Pittrich died in Nuremberg at the age of 64. As early as 1931, he was listed in his last function as "head of the drama music" and no longer as "choral director" as still in 1930[69] at the "Vereinigte Städtische Theatern Nürnberg-Fürth". His flat was at Campestraße 4 in the Nuremberg district of Sankt Johannis.[70]
The Nuremberg musicologist Wilhelm Dupont (1905–1992) compiled an index of the composer Pittrich's works between 1890 and 1908.[71]
In an obituary of the Genossenschaft Deutscher BühnenAngehöriger[72] for the dead from the month of March 1934, the editor emphasised with Pittrich that he had made "many friends".[73]
The eldest son of George Washington Pittrich and his wife Else, née König, the actor Fritz Pittrich (born 1904), worked at the Städtische Bühnen Nuremberg as stage manager and actor[74] when G. Pittrich ceased to be chief conductor and Kapellmeister there.[75]

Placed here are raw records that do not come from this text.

Estimates for ideal, clean interfaces

[surrogate r2SCAN+rVV10] CuZn(110)/Mo₅Si₃(101) stack (remark: this method has passed no lab check, and failed one on pairs that react): work of separation (WoS) = 3.14 J m-2
[surrogate r2SCAN+rVV10] Pnma TiSi(001)/P6₃/m Sr₃GaN₃(0001) interface (remark: this method failed a lab check: work of separation): work of interfacial separation = 2.11 J m-2
[surrogate r2SCAN+rVV10] P6₃/mmc CrSb(101̄0)/I4/mcm Mo₂B(001) interface: work of interfacial separation = 3.46 J m-2
[surrogate r2SCAN+rVV10] I222 Ag₂BaSnS₄(100)/Fm3̄m PbF₂(111) interface: work of interfacial separation = 0.69 J m-2
[surrogate r2SCAN+rVV10] Pnnm PtGe₂(110)/Pm3̄m TbHg(110) interface: work of interfacial separation = 2.11 J m-2
[surrogate r2SCAN+rVV10] P4₂/mnm MoO₂(100)/Cmcm Hf₃AlN(001) interface: work of interfacial separation = 3.2 J m-2
[surrogate r2SCAN+rVV10] Im3̄m Li(110)/P6₃22 BaAl₂O₄(101̄0) interface (remark: this method failed a lab check: work of separation): work of interfacial separation = 1.76 J m-2
[surrogate r2SCAN+rVV10] P6₃/mmc Ru(101̄0)/Fm3̄m ScSe(100) interface: work of interfacial separation = 2.66 J m-2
Surrogate-model predictions

With ML-r2SCAN+rVV10, we obtain for the Ta₂N (101̄0) [P3̄1m]/CrB (021) [Cmcm] interface a work of separation (WoS) of 5.11 J m⁻². Calculations on the HfW₂ (100) [Fd3̄m]/Si (110) [Fd3̄m] interface with ML-r2SCAN+rVV10 (remark: this method failed a lab check: work of separation) yield a work of separation (WoS) of 4.46 J m⁻². Calculations on Pmmm KAuO2(010) on I-42d CuGaSe2(101) with ML-r2SCAN+rVV10 yield a work of separation (WoS) of 0.39 J m⁻². With ML-r2SCAN+rVV10, we obtain for P63/mmc TiSe(10-10) on Fm-3m Ag(111) a work of separation (WoS) of 1.04 J m⁻². Calculations on the ZrO₂ (110) [Fm3̄m]/IrF₃ (101̄4) [R3̄c] interface with ML-r2SCAN+rVV10 yield a work of separation (WoS) of 3.3 J m⁻². Calculations on the FeNi (101) [P4/mmm]/InP (110) [F4̄3m] interface with ML-r2SCAN+rVV10 (remark: this method failed a lab check: work of separation) yield a work of separation (WoS) of 2.06 J m⁻². With ML-r2SCAN+rVV10, we obtain for the MnPt (110) [P4/mmm]/Al₂O₃ (0001) [R3̄c] interface (remark: this method failed a lab check: work of separation) a work of separation (WoS) of 1.7 J m⁻². Calculations on the Cu₁₅Si₄ (100) [I4̄3d]/LaZn₅ (112̄1) [P6/mmm] interface with ML-r2SCAN+rVV10 yield a work of separation (WoS) of 2.67 J m⁻².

Estimates for ideal, clean interfaces

I23 Bi12SiO20(100) on Fm-3m SrSe(100) by ML-predicted r²SCAN+rVV10 => W_sep 0.83 J m⁻²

Concert timpani with hand-hammered copper kettles in kettle sizes according to the Pittrich-Dresdner tradition go back to an invention[76] of his father Carl (also Karl) Pittrich, when he was orchestra servant of the court orchestra in Dresden in 1881.[77] Since 1872, Pittrich developed a construction with which the skin tension of the timpani is regulated by pedal steps and not by a crank.[78]
The association STRASSE DER MUSIK, founded in 2009 in Halle (Saale), included Georg Pittrich in the List of Central German Composers' Jubilees ... for the year 2020 on the occasion of his 150th birthday.[79]
The surname Pittrich is the Upper German form of the name Bittrich, Middle High German: büterich and means something like "a bulbous drinking vessel", but was also used as a derisive name for the "well-off".[80]